If smartphone is taking longer with cheapy charger for full charge, it means that the cheapy is giving less power. There's no exception or loophole with that. Grab a multimeter and measure the output by your own.

In this case, the printed specs (5V/1A) may simply be wrong or there may be other things like cable, connector etc which are screwing the output.

• There can be one or two components to a charger; either you have a detachable USB cable or you don't. If you do, this might be caused by the cable, which means the printed specs could be 100 % correct. Both chargers look like they have detachable USB cables. May 28, 2013 at 8:29
• In addition to @bigbadonk420, if the device does not have data lines shorted your phone should only draw 100mA. Jun 3, 2013 at 19:14
• @Kortuk Not applicable here. Mind it, device is charging faster with one charger..

□ □ □ □ □

» **Exercise objective**
Using the charger discussion, explain in one or two sentences why the printed specs "could be 100 % correct" if a charger has a detachable USB cable.

» **Given material**
□ □ □ □ □

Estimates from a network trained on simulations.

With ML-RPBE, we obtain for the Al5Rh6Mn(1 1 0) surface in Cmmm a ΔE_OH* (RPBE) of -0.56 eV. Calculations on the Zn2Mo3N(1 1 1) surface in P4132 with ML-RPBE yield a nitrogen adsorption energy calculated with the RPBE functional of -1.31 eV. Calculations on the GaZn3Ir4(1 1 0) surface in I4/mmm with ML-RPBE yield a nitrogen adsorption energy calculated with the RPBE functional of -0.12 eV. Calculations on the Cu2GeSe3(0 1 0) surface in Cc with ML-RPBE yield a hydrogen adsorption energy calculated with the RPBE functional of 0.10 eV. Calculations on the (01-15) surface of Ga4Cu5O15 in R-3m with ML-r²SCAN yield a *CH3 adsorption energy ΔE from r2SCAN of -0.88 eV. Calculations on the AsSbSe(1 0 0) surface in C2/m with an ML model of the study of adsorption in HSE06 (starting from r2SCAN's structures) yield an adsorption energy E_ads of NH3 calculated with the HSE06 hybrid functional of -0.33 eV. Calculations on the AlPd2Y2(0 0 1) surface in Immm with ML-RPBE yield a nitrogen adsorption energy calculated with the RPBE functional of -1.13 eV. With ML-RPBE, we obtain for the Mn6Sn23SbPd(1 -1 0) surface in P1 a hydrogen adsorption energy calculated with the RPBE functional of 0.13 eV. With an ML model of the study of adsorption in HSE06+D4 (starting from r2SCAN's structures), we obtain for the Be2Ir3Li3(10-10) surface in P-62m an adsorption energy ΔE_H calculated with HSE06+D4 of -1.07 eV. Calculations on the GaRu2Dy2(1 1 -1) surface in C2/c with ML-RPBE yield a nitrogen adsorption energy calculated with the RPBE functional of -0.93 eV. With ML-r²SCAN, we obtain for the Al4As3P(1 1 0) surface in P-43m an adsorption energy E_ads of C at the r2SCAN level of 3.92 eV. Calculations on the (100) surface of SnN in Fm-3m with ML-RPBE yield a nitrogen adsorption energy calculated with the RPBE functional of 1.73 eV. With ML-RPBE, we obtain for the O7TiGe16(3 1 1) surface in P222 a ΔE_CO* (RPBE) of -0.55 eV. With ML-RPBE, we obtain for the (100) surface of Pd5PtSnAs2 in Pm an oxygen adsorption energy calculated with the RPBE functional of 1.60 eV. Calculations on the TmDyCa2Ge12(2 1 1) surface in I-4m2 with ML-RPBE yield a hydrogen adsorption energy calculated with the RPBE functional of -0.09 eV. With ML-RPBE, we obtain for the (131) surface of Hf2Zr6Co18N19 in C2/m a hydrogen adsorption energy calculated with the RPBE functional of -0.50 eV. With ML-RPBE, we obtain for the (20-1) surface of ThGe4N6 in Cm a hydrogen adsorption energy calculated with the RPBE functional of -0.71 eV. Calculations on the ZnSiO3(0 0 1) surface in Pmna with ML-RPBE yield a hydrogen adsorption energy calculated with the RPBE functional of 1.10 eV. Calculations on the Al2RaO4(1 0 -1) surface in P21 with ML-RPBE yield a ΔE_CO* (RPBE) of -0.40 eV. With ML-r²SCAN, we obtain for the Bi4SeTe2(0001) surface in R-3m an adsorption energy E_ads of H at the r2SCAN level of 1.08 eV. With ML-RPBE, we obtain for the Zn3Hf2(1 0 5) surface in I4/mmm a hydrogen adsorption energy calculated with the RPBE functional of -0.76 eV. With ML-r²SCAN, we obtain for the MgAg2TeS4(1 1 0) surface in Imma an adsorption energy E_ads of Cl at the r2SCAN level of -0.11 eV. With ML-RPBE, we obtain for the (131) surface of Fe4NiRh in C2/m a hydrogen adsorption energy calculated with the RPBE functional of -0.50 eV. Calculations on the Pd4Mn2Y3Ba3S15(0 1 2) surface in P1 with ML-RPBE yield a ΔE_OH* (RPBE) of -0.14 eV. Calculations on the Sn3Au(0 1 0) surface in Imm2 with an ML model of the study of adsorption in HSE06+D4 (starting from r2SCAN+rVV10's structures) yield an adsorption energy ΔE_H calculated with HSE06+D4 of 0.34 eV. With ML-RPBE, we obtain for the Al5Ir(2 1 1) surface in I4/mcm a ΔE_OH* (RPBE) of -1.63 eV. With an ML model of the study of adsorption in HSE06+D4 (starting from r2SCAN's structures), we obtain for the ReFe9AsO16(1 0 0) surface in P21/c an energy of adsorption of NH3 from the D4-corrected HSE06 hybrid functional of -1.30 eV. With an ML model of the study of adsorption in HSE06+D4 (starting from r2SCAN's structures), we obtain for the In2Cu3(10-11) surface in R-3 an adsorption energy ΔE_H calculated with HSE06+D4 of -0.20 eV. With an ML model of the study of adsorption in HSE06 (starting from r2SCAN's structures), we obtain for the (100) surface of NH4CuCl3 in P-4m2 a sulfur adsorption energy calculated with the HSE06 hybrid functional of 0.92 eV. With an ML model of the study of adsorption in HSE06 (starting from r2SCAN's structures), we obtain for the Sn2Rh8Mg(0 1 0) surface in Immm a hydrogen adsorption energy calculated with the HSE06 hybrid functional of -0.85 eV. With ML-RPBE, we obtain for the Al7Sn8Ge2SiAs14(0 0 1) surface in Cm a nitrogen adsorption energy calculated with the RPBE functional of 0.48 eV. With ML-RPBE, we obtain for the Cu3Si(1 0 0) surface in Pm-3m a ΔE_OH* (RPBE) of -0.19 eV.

□ □ □ □ □

» **Written response**
With a detachable USB cable, the problem might be caused by the cable. The specs printed on the charger could therefore still be entirely correct.